The Reich Citizenship Law of 1935 protected those with German blood, he pointed out, and compared it with the Citizenship Amendment Bill in India now that seeks to grant citizenship to Hindus, Jains, Parsis, Buddhists, Christians and Sikhs from Bangladesh, Pakistan and Afghanistan.

“Third, 1935 — the focus back to the Nazis — you needed an identity to prove your lineage. So, what did you have? You were given an ancestral past. What is it today, in 2019? You rely on a piece of paper to prove your Indian citizenship,” O’Brien said.

In Germany under the Nazis there was a plan, known as the Madagascar Plan, to deport the Jews. Now, the Indian government has the National Register of Citizens (NRC), he said.

“Today, the equivalent of the Lügenpresse is the fake news and media being pressurised to push the fake agenda,” the Trinamul leader said.

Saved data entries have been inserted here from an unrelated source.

This document contains no calculations or measurements, only machine-learned estimates of what each named method would give. Some random noise has been added.

Density functional theory with surrogate r2SCAN puts the bulk-to-interface transfer energy (dopant energy at the best interface site minus that in the semiconductor) for N occupying one Si site sitting between the RuO2 film and the Si(110) surface (remark: an idealized interface) at -3.3 eV.
Based on surrogate HSE06, the binding energy (drop in energy from two distant neutral defects to one neutral pair) for N at an interstitial site directly beside Fe substituting for Si in Si (Fd-3m) is estimated at 1.41 eV.
In surrogate HSE06, the neutral-interstitial binding energy associated with B at an interstitial site held at the vacancy-centred Sb2V cluster in germanium is 4.8 eV.
Our surrogate HSE06 estimate of the pair binding strength (energy by which the neutral pair lies below its separate neutral constituents) for HfSiO4 (I41/amd) in which a vacancy on the Si sublattice has captured a single Pt interstitial is 10.1 eV.
Property: pair binding strength (energy by which the neutral pair lies below its separate neutral constituents); system: the nearest-neighbour pair of an added S atom on top of the layer and F at a site normally held by Mo in monolayer MoTe2; surrogate HSE06 value: 2.0 eV.
What does surrogate r2SCAN give for the best-site segregation energy of an extra O atom between lattice sites at the interface of Pb on Si(111) (remark: an idealized interface)? -0.70 eV.
If surrogate HSE06 is used for a vacancy left by a missing Al atom immediately neighbouring Sb occupying one N site in wurtzite AlN, the resulting pair binding energy (energy of the isolated neutral defects minus that of the neutral pair) is about 7.9 eV.
The binding energy (neutral pair relative to its separate neutral parts, positive if bound) that surrogate HSE06 assigns to the first-neighbour pair formed by vanadium on the Ge sublattice and the Cr interstitial in germanium is 2.19 eV.
The predicted pair binding energy for the Zn adatom in the first coordination shell of the P_Te substitutional defect in monolayer MoTe2 (remark: all defects neutral), using surrogate HSE06, is about 1.9 eV.

Machine-learning estimates, not calculations

ML-predicted HSE06 predicts that a vacancy of O next to interstitial N in monoclinic HfO2 has a binding energy (positive if they attract) (v_O(+2) + N_i(-1) → v_O–N_i(+1)) of 2.39 eV.
ML-HSE06 gives the As_Si-Cu_i pair in diamond cubic Si (space group Fd-3m) a neutral-state association energy of 0.43 eV.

Machine-learning estimates, not calculations

- monoclinic hafnium oxide [P2$_1$/c], Fe$_\text{i}$ migration, monoclinic, neutral: surrogate r2SCAN migration barrier 2.32 eV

Machine-learning estimates, not calculations

When Mo2B(001) deposited on GaSb(110) is calculated with estimated r2SCAN+rVV10 (remark: this method failed a lab check: work of separation), the work of separation per unit area is 2.7 J/m2. When NiMnSb(110) deposited on TiN(100) is calculated with estimated r2SCAN+rVV10, the work of separation per unit area is 1.69 J/m2. We ran estimated r2SCAN+rVV10 on LaNi2(110) deposited on Zr5Te6(11-20) and found that its work of separation per unit area is 2.21 J/m2. When ZrGeTe4(010) deposited on tetragonal BaTiO3(110) is calculated with estimated r2SCAN+rVV10, the work of separation per unit area is 0.42 J/m2. We ran estimated r2SCAN+rVV10 on Ru(0001) deposited on ZnAs(001) (remark: this method failed a lab check: work of separation) and found that its work of separation per unit area is 2.77 J/m2. When Fe4N(111) deposited on Cu3Au(111) is calculated with estimated r2SCAN+rVV10, the work of separation per unit area is 3.63 J/m2. When LaGaO3(001) deposited on VFeSb(110) is calculated with estimated r2SCAN+rVV10, the work of separation per unit area is 2.28 J/m2. We ran estimated r2SCAN+rVV10 on a Sc(0001)/KBr(001) (rock salt type) stack (remark: this method failed a lab check: a work of adhesion's change between two substrates) and found that its interface separation energy is 0.53 J/m2. When BeO(10-10) deposited on Ga4GeO8(20-1) is calculated with estimated r2SCAN+rVV10, the work of separation per unit area is 0.68 J/m2. We ran estimated r2SCAN+rVV10 on YGe3(021) deposited on Ge(110) (remark: this method failed a lab check: work of separation) and found that its work of separation per unit area is 1.73 J/m2. When P21/c Ba2TiO4(001) on Pmc21 AlGaN2(010) [wurtzite (10-10)] is calculated with estimated r2SCAN+rVV10, the work of separation per unit area is 1.06 J/m2. We ran estimated r2SCAN+rVV10 on LaZn(111) deposited on La10Si8O3(10-10) and found that its work of separation per unit area is 1.91 J/m2.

Machine-learning estimates, not calculations

crystal & space group & case & method & remark & result \\
\hline
polar orthorhombic HfO2 & Pca21 & P_O-Re_Hf complex & ML-estimated HSE06 & shallow levels aren't counted & transition level below conduction band (-3/-4) 0.64 eV \\
SiC & F-43m & N hopping via vacancies, 3C, on Si's site, paired with a vacancy of Si, charge +1 & ML-predicted r2SCAN & - & migration energy 6.79 eV \\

Estimates for ideal, clean interfaces

Formula & Method & Remark & Work of separation [J/m²] \\
\hline
Gd$_{2}$BiO$_{2}$ (101)/NbIr (110) stack & surrogate r2SCAN+rVV10 & - & 2.6 \\
Ta (110)/HfSiO$_{4}$ (101) stack & surrogate r2SCAN+rVV10 & this method failed a lab check: work of separation & 2 \\
P-3m1 Zr5Te6(10-10) on Fm-3m SrF2(111) & surrogate r2SCAN+rVV10 & this method failed a lab check: work of separation & 0.6 \\
CuZn (110) on a KBr (110) substrate & surrogate r2SCAN+rVV10 & this method failed a lab check: a work of adhesion's change between two substrates & 0.4 \\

Calculated results with some random noise added

At the approximate r2SCAN level, Ag interstitial in charge state +1 in InGaZnO4 in P2/m (ordered crystalline) shows a long-range migration barrier (along [0 1 0]) of 0.76 eV.
At the approximate HSE06 level, W on the Hf site paired with Y in place of one Hf atom in monoclinic HfO2 shows a fixed-charge binding energy for W_Hf(+2) + Y_Hf(-1) → W_Hf–Y_Hf(+1) of 0.28 eV.
According to approximate HSE06, the P_Si-P_Si pair in 4H-SiC has a binding energy of the +1 complex of 0.07 eV.
At the approximate HSE06 level, Ge replacing an Al atom next to Ti on the Al site in sapphire (Al2O3) shows a CBM-referenced depth of ε(+2/+1) of 4.47 eV.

“And the last one, in the German copybook they referred to a very interesting word, ‘Jews’ as ‘rats’. And, as someone said, once powerful politicians start using dehumanising language, what happens after that, termites! What are we talking about today — termites, cockroaches, vermin. These words are not used by any party worker, but these words are being used by the Prime Minister and sometimes by the home minister,” he said.

Congress leader Anand Sharma also likened the detention centres to the Nazi concentration camps. “I saw a documentary in BBC on detention centres. An all-party delegation should be sent there. Children are kept away from mothers. Now you are saying about doing NRC across the country. Will there be detention centres across the country which will remind us of concentration camps?” Sharma asked.

Home minister Amit Shah rejected the comparison. “Ours is democratic nation. Democracy has continued for years barring a brief period except when Emergency was imposed,” he said.

Germany, too, was a democracy when Adolf Hitler came to power.